Keep in mind that, in order to know if an element is unique or not, this function needs to store all unique values emitted by the stream. Therefore, if the stream is infinite, the number of elements stored will grow infinitely, never being garbage-collected.

I am currently trying to write a version of uniq/1 that works on a monotone stream, that doesn’t suffer from this problem, since uniq/1 will need to keep only the last element in the accumulator for comparison.
During this process, I tried to replicate this memory issue with Stream.uniq/1 in a (modified) GenStage.Steamer in order to call Process.info on it to get memory usage, while getting elements from the stream one at a time.

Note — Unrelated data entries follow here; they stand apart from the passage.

# Predictions of a model fitted to DFT for known or invented materials

| compound | space group | method | phonon-limited resistivity at 300 K [μΩ cm] |
|---|---|---|---|
| FePt2Ni | P4/mmm | ML-PBEsol | 4.7 |
| Zr4SiCN4 | P3m1 | ML-PBEsol | 27.7 |
| MgSc3Ti9N14 | R3 | ML-r2SCAN | 37.9 |
| Y3ZnCuIr7 | P3m1 | ML-r2SCAN | 89 |
| LaIrAsO | P4/nmm | ML-r2SCAN | 50 |
| SmRu2B2 | Fddd | ML-r2SCAN | 55 |
| K3P2Pt2Se | C2/m | ML-r2SCAN | 61 |
| FeCo6Ni | P-6m2 | ML-r2SCAN | 4.9 |
| Y4N3Br | P6_3/mmc | ML-r2SCAN | 50 |
| U8Pt7Au | I4/mmm | ML-r2SCAN | 91 |
| TiNbB3 | Cmcm | ML-r2SCAN | 9.3 |
| SrMg2Sn | P4/nmm | ML-PBEsol | 37.7 |
| La3Rh2In4 | P-6 | ML-PBEsol + SOC | 104 |
| Cu3InBi2 | Cmcm | ML-PBEsol | 14.9 |
| BaCo2Si2 | I4/mmm | ML-PBEsol | 19.2 |
| KLi2Cu2Te3 | P1 | ML-r2SCAN | 51 |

The documentation makes perfect sense, but I was so far unable to do replicate the problem as described in the documentation… I am guessing various optimization during compilation are turning my attempt at an infinite stream into a finite one… or forcing garbage collection fixed the issue in my specific test case… or is Stream.uniq automagically doing the right thing if the stream is monotonous ?

So: Is anyone aware of some code somewhere, that demonstrate that memory problem with uniq/1 on an infinite Stream ? if possible something isolated and easy to test with various kinds of Streams ?

Maybe I am going at this the wrong way, and a previous attempt could enlighten my perspective on the topic…

Thanks a lot !

Hey @asmodehn can you show the code you’re running?

If you look at the sourcecode for Stream.uniq you end up over here elixir/lib/elixir/lib/stream/reducers.ex at 0909940b04a3e22c9ea4fedafa2aac349717011c · elixir-lang/elixir · GitHub and you can see that for each value it’s simply doing Map.put(acc, value, true). For each value it adds an item to a map. If there are infinite different values then the map will grow infinitely large.

For your purposes though I think you could use Stream.transform

stream
|> Stream.transform(0, fn item, largest_prev_value ->
  if item.value > largest_prev_value do
    {[item], item.value}
  else
    {[], largest_prev_value}
  end
end)

This is only a sketch because I don’t know the shape of your data, but I’m assuming that by “monotone” you mean that for each item there is a value you can extract and use to judge whether you’ve received something of that value before.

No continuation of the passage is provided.